Though the species was thought long extinct by 1944, a small stand of trees was discovered growing at a shrine in Sichuan Province, and all Metasequoias now alive are propagules of that one population. A sobering thought, but also kind of a beautiful one. I was told as an undergrad at Harvard that the first dawn redwoods were brought from China by a 1948 expedition launched by Harvard's Arnold Arboretum in Jamaica Plain, Massachusetts. And that these two here at Mt. Auburn Cemetery were the very first to be planted anywhere outside that shrine in China. The plaques on their mighty trunks say they were planted in 1951, only seven years after the "living fossil's" rediscovery.

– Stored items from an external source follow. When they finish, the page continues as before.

DFT (PBE) predicts that Zr<sub>4</sub>CdAlC<sub>2</sub> [#187] (+1.5% biaxial strain in (0001), no Poisson relaxation) has a density of states within about 0.2 eV of the Fermi level of 0.598 states/eV per atom, an energy relative to the unstrained cell of 6.743 meV/atom and a mean in-plane stress, positive in tension of 4.351 GPa.
DFT (PBE) gives Fe3PtCo [P4mm] a density of states within about 0.2 eV of the Fermi level of 0.705 states/eV per atom, a spin polarisation near the Fermi level of -32.09 % and a largest spin moment on one atom of 2.955 μB.
RPBE predicts that TiGe [#194] has a density of states within about 0.2 eV of the Fermi level of 0.299 states/eV per atom.
DFT (r2SCAN) predicts that alpha-Ti [P63/mmc] has a density of states within about 0.2 eV of the Fermi level of 0.898 states/eV per atom and a mean Fermi velocity of 3.027 10⁵ m/s.
In experiments on SrRuO3 (perovskite, Pnma), the ordered moment is 1.4 μB (for Ru, neutron diffraction). WC gives cubic SrRuO<sub>3</sub> a density of states within about 0.2 eV of the Fermi level of 0.594 states/eV per atom, a spin polarisation near the Fermi level of 8.12 % and a largest spin moment on one atom of 0.838 μB.
DFT (PBE) gives LiZrNbCu [Pmm2] a density of states within about 0.2 eV of the Fermi level of 0.821 states/eV per atom.
DFT (LDA) predicts that CuIn2GeO6 [P-6m2] (remark: doubtful) has a density of states within about 0.2 eV of the Fermi level of 0.140 states/eV per atom and a spin polarisation near the Fermi level of 23.46 %.
DFT (PBE) predicts that Ir7GeSi [P3m1] has a density of states within about 0.2 eV of the Fermi level of 1.023 states/eV per atom.
DFT (PBEsol) gives Mn2Fe3Co3 [Pmm2] (remark: doubtful) a density of states within about 0.2 eV of the Fermi level of 1.223 states/eV per atom, a spin polarisation near the Fermi level of 20.04 % and a largest spin moment on one atom of 1.545 μB.
DFT (r2SCAN) gives TaCo<sub>2</sub> [#227] a density of states within about 0.2 eV of the Fermi level of 0.752 states/eV per atom, a spin polarisation near the Fermi level of 24.47 % and a largest spin moment on one atom of 1.518 μB.
DFT (r2SCAN) gives HfZrVO6 [P3m1] a density of states within about 0.2 eV of the Fermi level of 0.282 states/eV per atom, a spin polarisation near the Fermi level of 100 % and a largest spin moment on one atom of 1.118 μB.
DFT (PBEsol) gives InAl5 [C2/m] (+3% uniaxial strain along [001]) a density of states within about 0.2 eV of the Fermi level of 0.417 states/eV per atom, an energy relative to the unstrained cell of 0.691 meV/atom and a uniaxial stress, positive in tension of 0.847 GPa.
DFT (PBE) gives TaTi<sub>2</sub>VSi<sub>4</sub> [#47] (-3.6% biaxial strain in (001), no Poisson relaxation) a density of states within about 0.2 eV of the Fermi level of 0.522 states/eV per atom, an energy relative to the unstrained cell of 38.76 meV/atom and a mean in-plane stress, positive in tension of -12.76 GPa.
DFT (r2SCAN) predicts that YGa<sub>2</sub> [#191] has a density of states within about 0.2 eV of the Fermi level of 0.354 states/eV per atom and a mean Fermi velocity of 6.880 10⁵ m/s.
r2SCAN+rVV10 gives WHfS2Te2 [P-6m2] a density of states within about 0.2 eV of the Fermi level of 0.458 states/eV per atom.
DFT (r2SCAN) predicts that Ca<sub>3</sub>In [#225] (+2% isotropic strain within the (001) plane) has a density of states within about 0.2 eV of the Fermi level of 0.674 states/eV per atom, a mean Fermi velocity of 4.206 10⁵ m/s, an energy relative to the unstrained cell of 2.349 meV/atom and a mean in-plane stress, positive in tension of 0.619 GPa.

Calculated properties

Within HISS, the (11-20) surface of Zr3NbN4 (R-3m) (6.4 Å film) (remark: doubtful: it includes the strain energy of another functional's geometry) is found to have a surface energy γ of 2.88 J/m². Within r2SCAN, the (110) surface of Co4Ni3 (Immm) (10.0 Å film) is found to have a surface energy γ of 2.25 J/m². The (100) surface of TiCoGe2 (P4/nmm) (3.7 Å film) was studied in HSE06 (remark: doubtful: it includes the strain energy of another functional's geometry), where its surface energy γ equals 1.47 J/m². The (100) facet of UCoP2 (P4/nmm) (film thickness 5.5 Å) was studied in MACE-MPA-0 (machine-learned potential), where its surface energy γ equals 1.53 J/m². The (110) facet of Ta5W3 (P4/mmm) (film thickness 9.1 Å) was studied in EAM (force field), where its surface energy γ equals 2.13 J/m². Within MS2, the (10-10) facet of YbMgSn (P-62m) (film thickness 19.5 Å) (remark: doubtful: it includes the strain energy of another functional's geometry) is found to have a surface energy γ of 1.08 J/m². Within r2SCAN, the (10-10) facet of NbCrSi (P-62m) (film thickness 22.8 Å) (remark: doubtful) is found to have a surface energy γ of 2.57 J/m². The (111) facet of K2IrBr6 (Fm-3m) (film thickness 11.7 Å) was studied in PBEsol, where its surface energy γ equals 0.08 J/m². The (110) facet of CaBi (P4/mmm) (film thickness 13.1 Å) was studied in LDA (remark: doubtful: it includes the strain energy of another functional's geometry), where its surface energy γ equals 0.60 J/m². Within N12, the (001) facet of KGeTe3 (P-1) (film thickness 19.6 Å) (remark: doubtful: it includes the strain energy of another functional's geometry) is found to have a surface energy γ of 0.19 J/m². Within HSE12s, the (001) facet of Pd3CuZn (Cmcm) (film thickness 8.1 Å) (remark: doubtful: it includes the strain energy of another functional's geometry) is found to have a surface energy γ of 1.34 J/m². Within r2SCAN+D3(BJ)-ATM+SOC, the (11-20) facet of LuTeH (P-6m2) (film thickness 3.9 Å) is found to have a surface energy γ of 0.63 J/m². The (110) facet of La2AgCu (P4/mmm) (film thickness 5.2 Å) was studied in PET-OMAD-S (machine-learned potential), where its surface energy γ equals 0.73 J/m². The (100) facet of BaCaLa (P4/nmm) (film thickness 9.8 Å) was studied in HSE06 (remark: doubtful: it includes the strain energy of another functional's geometry), where its surface energy γ equals 0.51 J/m². The (11-20) facet of SrPdF6 (R-3m) (film thickness 10.9 Å) was studied in optB88-vdW (remark: doubtful: it includes the strain energy of another functional's geometry), where its surface energy γ equals 0.39 J/m². Within MACE-MPA-0 (machine-learned potential), the (10-10) surface of CdGa2HfO6 (P-3m1) (5.9 Å film) is found to have a surface energy γ of 0.42 J/m².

Compound  Symmetry  Case  Functional  Remark  Result  measured
tetragonal ZnMg2N2  I4/mmm, #139  (101)-oriented surface  r2SCAN meta-GGA  -  r2SCAN E_ads(CH4, molecular) -0.13 eV  -
Laves phase Cu3Mg2Si  -  (10-12)-oriented surface  r2SCAN meta-GGA  -  γ_surf 1.33 J m-2  -
tetragonal Au2MoNb2  I4/mmm, #139  (110)-oriented surface  r2SCAN+rVV10  -  γ_surf 2.11 J m-2  -
tetragonal HgAgLiGeSe4  I-4, #82  neutral vacancy on the Ge sublattice (V_Ge)  r2SCAN+rVV10  -  change in total cell magnetization due to one vacancy 0.00 μ_B  -
monoclinic Ti2HfBi2Na2O10  P21/c, #14  (100)-oriented surface, against: CdTe  HSE06, as a correction to r2SCAN+rVV10  -  HSE06 depth of the valence band maximum below the vacuum level 5.52 eV; electron affinity (EA) from the HSE06 hybrid functional 1.68 eV  -
LiLaH2O  Pnma  -  r2SCAN meta-GGA  -  formation enthalpy -1.58 eV/atom  -
orthorhombic Mn4W2Si5  Ibam, #72  -  r2SCAN meta-GGA  -  atomic volume 12.6 A^3/atom  -
rhombohedral Zn4Rh3  R-3, #148  -  r2SCAN meta-GGA  -  density 10.14 g/cc; energy relative to competing phases -14 meV/atom; atomisation energy per atom 3.62 eV/atom; density of states at the Fermi energy 0.37 per eV per atom  -
monoclinic Ir2RhS4  C2/m, #12  -  r2SCAN meta-GGA  -  formation enthalpy -0.52 eV/atom  -
CaAs2O6  P-31m  -  HSE06 hybrid DFT  -  calculated bandgap energy 5.78 eV  -
Ti2Ni-type CoHf2  -  -  r2SCAN meta-GGA  -  bulk elastic modulus 142 GPa  -
orthorhombic PtFe2B2  Cmmm, #65  -  r2SCAN meta-GGA  -  net spin moment 0.00 μ_B/atom  -
MgZn2-type Ni3Mo2Si  -  -  r2SCAN meta-GGA  -  bulk elastic modulus 261 GPa  -
hexagonal NbNaTe2  P-6m2, #187  temperature: 300, doping: 20  r2SCAN with spin-orbit coupling  -  inertial (conductivity) effective mass at room temperature with 10²⁰ electrons/cm³ 0.55 mₑ; maximum n-type power factor at room temperature (τ = 10 fs) 18.2 μW/(cm K²); maximum n-type power factor along the best axis at room temperature (τ = 10 fs) 25.6 μW/(cm K²); hole m*_cond at p = 10²⁰ cm⁻³ and 300 K 0.70 mₑ; power factor S²σ at optimal hole doping at room temperature for a relaxation time of 10 fs 8.7 μW/(cm K²); doping-optimized p-type power factor along the most favorable axis at room temperature for a 10 fs scattering time 9.4 μW/(cm K²)  -
hexagonal HfBaGe3O9  P-6c2, #188  H interstitial (H_i)  derived from HSE06, and from the study of a defect (r2SCAN, against HSE06's band edges)  -  formation energy of H⁺ with the Fermi level at the H donor level 1.62 eV  -
Sc2IrSbI2  P3m1  no spin  r2SCAN+rVV10  -  atomic volume 29.2 A^3/atom  -
triclinic Ta4NiMg3Bi2La2Sr4O24  P-1, #2  (1-11)-oriented surface, against: InP  HSE06, as a correction to r2SCAN  from the mean of two faces 1.3 eV apart; about 1.0 eV less on a face of like energy  HSE06 depth of the valence band maximum below the vacuum level 5.85 eV; electron affinity (EA) from the HSE06 hybrid functional 1.13 eV  -
orthorhombic Al4Ga5SbAs6P2  Imm2, #44  H interstitial (H_i)  r2SCAN, against HSE06's band edges  -  formation energy of H_i⁺ at the VBM 1.91 eV  -
orthorhombic TaNaN2  Pna21, #33  (001)-oriented surface  r2SCAN+rVV10  may be polar  γ_surf 1.87 J m-2  -
LuNi  Pnma  (211) surface, no spin  r2SCAN meta-GGA  -  γ_surf 1.46 J m-2  -
monoclinic AlInCl4  C2/c, #15  -  r2SCAN meta-GGA  -  atomic volume 29.3 A^3/atom  AlInCl4 (Pnma): volume = 29.78 Å³/atom (298 K, diffraction)
Ir2GeSi  Pmn21  -  r2SCAN meta-GGA  -  atomic volume 14.9 A^3/atom  -
orthorhombic SrF2  Pnma, #62  -  r2SCAN meta-GGA  -  atomic volume 14.7 A^3/atom  SrF2 (Fm-3m): volume = 16.26 Å³/atom (diffraction)
tetragonal Rh3Si  I4/mcm, #140  -  r2SCAN meta-GGA  -  net spin moment 0.00 μ_B/atom  -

Knowing that makes my awe at their beauty all the deeper.
An evergreen with the perfect audacity to color into flame, then drop every needle in one swell foop.
They light up Spectacle Pond with celestial fire.
Hodge says that the window of beauty is very narrow; that when they drop their needles that's it, and it's very sudden. How blessed we are to be here when they're in full flame! and how blessed to have the sun peek out just as I am seeing them with brand new eyes.
I move to their bases to appreciate their weathered trunks and glowing needles. A neighbor of mine down the street in Richmond, Virginia made the mistake of planting one quite close to his house. It grew fast and dominated his yard, looking something like a feathered telephone pole, towering impossibly over his dwarf crabapples and his cowering split-level house. It reminded me of this lovely verse by Jane Hirshfield, titled simply "Tree."
Tree
It is foolish
to let a young redwood
grow next to a house.
Even in this
one lifetime,
you will have to choose.
That great calm being,
this clutter of soup pots and books—
Already the first branch-tips brush at the window.
Softly, calmly, immensity taps at your life.
Jane Hirshfield
Long may they grow and light this pond with their ancient fire.
Since the species' rediscovery, several natural populations have been found in Hubei's Lichuan County in China. The largest numbers around 5,400 trees. Yay and sigh.